Who wants a washboard for a driveway?

Front Porch: Here’s how we worked across generations to smooth out our driveway dilemma.

My wife, Carla, was dropping not-so-subtle hints that we needed a load of stone on our 75-foot gravel driveway. It had something to do with splashing through a big mud puddle near the mailbox. And it didn’t help that where I parked, I immediately stepped out into mud. It’s possible some mud got tracked into the house.

OK, I ordered 24 tons of gravel. After the guy who delivered it spread what he could as he unloaded, I hooked up my scraper blade to my John Deere utility tractor. This should be a piece of cake. How hard can it be to level a driveway?

Creating a washboard
It’s much harder than it looks, especially if you don’t know what you’re doing. Before long I had little piles here and there. Once the front wheels plopped over a pile, the blade popped up, making things worse. The swimming hole near the road was gone and the mud was covered, but it was like driving over a washboard.

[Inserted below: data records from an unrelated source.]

First-principles data

SrCuScTeSe2 [Cmcm] was studied in r2SCAN+rVV10 (remark: elastically unstable), where its elastic constant C11 equals 123 GPa, its elastic constant C12 equals 34.4 GPa, its elastic constant C13 equals 17.7 GPa, its elastic constant C22 equals 72.0 GPa, its elastic constant C23 equals 22.7 GPa and its elastic constant C33 equals 95.9 GPa.
quadruple perovskite EuCu3Mn4O12 was studied in r2SCAN+U, where its elastic constant C11 equals 348 GPa, its elastic constant C12 equals 147 GPa and its elastic constant C44 equals 103 GPa.
Within r2SCAN+U, WO2F [Pc] is found to have an elastic constant C46 of 1.7 GPa.
Within r2SCAN+U, monoclinic LiVSi2O6 [P2_1/c] is found to have an elastic constant C11 of 223 GPa, an elastic constant C12 of 89.9 GPa, an elastic constant C13 of 52.7 GPa, an elastic constant C22 of 200 GPa, an elastic constant C23 of 45.5 GPa and an elastic constant C33 of 156 GPa.
orthorhombic CaGeF4 [Amm2] was studied in r²SCAN, where its elastic constant C44 equals 24.2 GPa, its elastic constant C55 equals 24.3 GPa and its elastic constant C66 equals 22.0 GPa.
Within r²SCAN, monoclinic La2Ru2Si2C [C2/m] is found to have an elastic constant C44 of 73.7 GPa, an elastic constant C55 of 34.4 GPa, an elastic constant C66 of 57.9 GPa, an elastic constant C15 of 0.7 GPa, an elastic constant C25 of 10.1 GPa and an elastic constant C35 of -24.1 GPa.
Within r²SCAN, orthorhombic La6Ir3O (lanthanum iridium oxide) [Cmc2_1] is found to have an elastic constant C11 of 98.9 GPa, an elastic constant C12 of 38.2 GPa, an elastic constant C13 of 47.5 GPa, an elastic constant C22 of 101 GPa, an elastic constant C23 of 44.8 GPa and an elastic constant C33 of 120 GPa.
trigonal Hg3ZrS2F6 [P-3m1] was studied in r²SCAN, where its elastic constant C11 equals 66.7 GPa, its elastic constant C12 equals 34.0 GPa, its elastic constant C13 equals 25.4 GPa, its elastic constant C33 equals 28.0 GPa, its elastic constant C44 equals 19.1 GPa and its elastic constant C14 equals 5.3 GPa.
Within r2SCAN+rVV10, triclinic C10H24AlN3 [P-1] is found to have an elastic constant C44 of 5.3 GPa, an elastic constant C55 of 6.3 GPa, an elastic constant C66 of 6.4 GPa, an elastic constant C14 of 1.1 GPa, an elastic constant C15 of -0.8 GPa and an elastic constant C16 of 3.2 GPa.
orthorhombic Ba-Mg-In compound Ba3Mg4In4 [Immm] was studied in r²SCAN, where its elastic constant C44 equals 19.0 GPa, its elastic constant C55 equals 22.5 GPa and its elastic constant C66 equals 27.7 GPa.
tetragonal LaRhPdSbAs [P4/nmm] was studied in r²SCAN, where its elastic constant C11 equals 187 GPa, its elastic constant C12 equals 79.1 GPa, its elastic constant C13 equals 92.9 GPa, its elastic constant C33 equals 183 GPa, its elastic constant C44 equals 38.7 GPa and its elastic constant C66 equals 37.5 GPa.
Within r2SCAN+U, monoclinic BaCoF5 (barium cobalt fluoride) [C2/m] is found to have an elastic constant C11 of 86.9 GPa, an elastic constant C12 of 21.6 GPa, an elastic constant C13 of 32.3 GPa, an elastic constant C22 of 154 GPa, an elastic constant C23 of 56.8 GPa and an elastic constant C33 of 118 GPa.
tetragonal CaMnSi (calcium manganese silicide) [P4/nmm] was studied in r²SCAN, where its elastic constant C11 equals 132 GPa, its elastic constant C12 equals 9.4 GPa, its elastic constant C13 equals 37.9 GPa, its elastic constant C33 equals 91.3 GPa, its elastic constant C44 equals 47.6 GPa and its elastic constant C66 equals 49.6 GPa.
Within r2SCAN+rVV10, monoclinic Th(NO3)2(OH)2·2H2O [C2/c] is found to have an elastic constant C11 of 107 GPa, an elastic constant C12 of 36.4 GPa, an elastic constant C13 of 17.0 GPa, an elastic constant C22 of 89.6 GPa, an elastic constant C23 of 34.5 GPa and an elastic constant C33 of 47.0 GPa.
cubic K-Pt compound K2Pt [Fm-3m] was studied in r²SCAN, where its elastic constant C11 equals 30.0 GPa, its elastic constant C12 equals 10.5 GPa and its elastic constant C44 equals 6.7 GPa.
Within r²SCAN, monoclinic Hf3Ni4As4 (hafnium nickel arsenide) [Pm] is found to have an elastic constant C11 of 225 GPa, an elastic constant C12 of 102 GPa, an elastic constant C13 of 101 GPa, an elastic constant C22 of 234 GPa, an elastic constant C23 of 114 GPa and an elastic constant C33 of 266 GPa.
Within r²SCAN, SrCuZn [C2/m] is found to have an elastic constant C11 of 56.6 GPa, an elastic constant C12 of 25.9 GPa, an elastic constant C13 of 28.6 GPa, an elastic constant C22 of 69.3 GPa, an elastic constant C23 of 37.0 GPa and an elastic constant C33 of 72.7 GPa.
Sc2ZrRh3 [P4/mmm] was studied in r²SCAN, where its elastic constant C11 equals 169 GPa, its elastic constant C12 equals 117 GPa, its elastic constant C13 equals 150 GPa, its elastic constant C33 equals 164 GPa, its elastic constant C44 equals 52.8 GPa and its elastic constant C66 equals 54.9 GPa.
KCr(SO4)2 [P-3] was studied in r2SCAN+U, where its elastic constant C15 equals -2.3 GPa.
Within r²SCAN, AlB2-type LuB2 [P6/mmm] is found to have an elastic constant C11 of 447 GPa, an elastic constant C12 of 48.4 GPa, an elastic constant C13 of 70.7 GPa, an elastic constant C33 of 375 GPa and an elastic constant C44 of 185 GPa.
Within r²SCAN, orthorhombic Sr-Mg-Pd compound Sr3Mg4Pd4 [Immm] is found to have an elastic constant C44 of 20.7 GPa, an elastic constant C55 of 24.8 GPa and an elastic constant C66 of 32.8 GPa.
monoclinic Ca3IrC4 (calcium iridium carbide) [C2/m] was studied in r²SCAN, where its elastic constant C11 equals 171 GPa, its elastic constant C12 equals 18.8 GPa, its elastic constant C13 equals 76.9 GPa, its elastic constant C22 equals 113 GPa, its elastic constant C23 equals 47.1 GPa and its elastic constant C33 equals 115 GPa.
orthorhombic ordered ZnSn0.5Si0.5N2 [Pmn2_1] was studied in r²SCAN, where its elastic constant C11 equals 332 GPa, its elastic constant C12 equals 126 GPa, its elastic constant C13 equals 93.8 GPa, its elastic constant C22 equals 304 GPa, its elastic constant C23 equals 98.2 GPa and its elastic constant C33 equals 361 GPa.
Within r²SCAN, rhombohedral Mg-Rh-Ag-Au compound Mg4RhAgAu2 [R-3m] is found to have an elastic constant C11 of 165 GPa, an elastic constant C12 of 70.3 GPa, an elastic constant C13 of 55.0 GPa, an elastic constant C33 of 166 GPa, an elastic constant C44 of 30.6 GPa and an elastic constant C14 of -23.9 GPa.
monoclinic Cu2CdSnSe2S2 [C2] was studied in r²SCAN, where its elastic constant C46 equals -1.2 GPa.
cubic Er-Pd-Ga compound Er4PdGa12 [Im-3m] was studied in r²SCAN, where its elastic constant C11 equals 168 GPa, its elastic constant C12 equals 50.9 GPa and its elastic constant C44 equals 61.4 GPa.
cubic CoSnSb (cobalt tin antimonide) [F-43m] was studied in r²SCAN, where its elastic constant C11 equals 177 GPa, its elastic constant C12 equals 68.6 GPa and its elastic constant C44 equals 16.2 GPa.
Within r²SCAN, tetragonal Rh-Cu-In compound Rh3CuIn2 [P4/mmm] is found to have an elastic constant C11 of 236 GPa, an elastic constant C12 of 156 GPa, an elastic constant C13 of 150 GPa, an elastic constant C33 of 264 GPa, an elastic constant C44 of 97.4 GPa and an elastic constant C66 of 105 GPa.
tetragonal SrRh4Ge6 (strontium rhodium germanide) [I-42m] was studied in r²SCAN, where its elastic constant C11 equals 239 GPa, its elastic constant C12 equals 63.6 GPa, its elastic constant C13 equals 82.4 GPa, its elastic constant C33 equals 270 GPa, its elastic constant C44 equals 76.5 GPa and its elastic constant C66 equals 19.7 GPa.
tetragonal ordered In0.5Al0.5Se [I4/mcm] was studied in r2SCAN+rVV10, where its elastic constant C11 equals 68.0 GPa, its elastic constant C12 equals 25.0 GPa, its elastic constant C13 equals 13.9 GPa, its elastic constant C33 equals 101 GPa, its elastic constant C44 equals 28.2 GPa and its elastic constant C66 equals 19.6 GPa.
Within r²SCAN, monoclinic Fe-Co compound FeCo6 [C2/m] is found to have an elastic constant C44 of 148 GPa, an elastic constant C55 of 128 GPa, an elastic constant C66 of 73.2 GPa, an elastic constant C15 of 18.7 GPa, an elastic constant C25 of 28.2 GPa and an elastic constant C35 of -46.9 GPa.
Within r²SCAN, orthorhombic Ti-Ru-Sn compound Ti5Ru6Sn [Immm] is found to have an elastic constant C44 of 103 GPa, an elastic constant C55 of 147 GPa and an elastic constant C66 of 105 GPa.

I knew that wouldn’t do, so I shoveled gravel here and there until I couldn’t shovel any longer. It was a little bit better — but not enough.

I got the bright idea to tip up the loader bucket and use it as a drag. It ought to knock gravel off high spots and into low spots. That was a good theory. All it actually did was hop over high spots when the rear wheels went into low spots.

About that time, Carla came home and drove into the garage.

“Isn’t the new gravel nice?” I asked, smiling.

“It’s bumpy. Can’t you smooth it out?” she replied.

I knew that was coming.

Hoosier solution
Our 16-year-old neighbor, Jarrett Hensley, was coming over to fork manure. With two grandpas who farmed, he’s a born want-to-be farm boy. He looked at my driveway.

“Tom, we need some chicken wire,” he said. Some what?

“We could tack it to a board and pull it across the driveway to level it,” Jarrett explained.

I burst his bubble when I convinced him chicken wire was too flimsy. But metal hog panel wire isn’t flimsy. He had given me an idea. We cut a 6-foot piece off an old hog panel. Then I had to figure out how to make a frame and how to hook the frame to the tractor. I bought a bunch of chain and bolts. Since our dog passed away, there was an empty doghouse, and I didn’t want to sleep in it.

My original idea didn’t work — nor the second or third. Finally, though, Jarrett and I figured out a way to make it work.

But we needed to add weight. I stood on the homemade drag while he drove slowly across the driveway. That sort of worked, but I wasn’t heavy enough — true story! We added two round rear tractor weights from a Co-op E3 restored by Delphi FFA. Sorry, Doug Walker. He’s the instructor. The weights were freshly painted bright orange.

That did the trick. We ran our drag over the driveway, moving it by hand on the ends. Magically, it smoothed out that gravel. Carla came home, drove in and smiled. I looked at Jarrett and smiled. We all smiled.

The weights are scuffed up, but it was worth it. And the drag is stored in the barn — just in case we need gravel on the driveway again!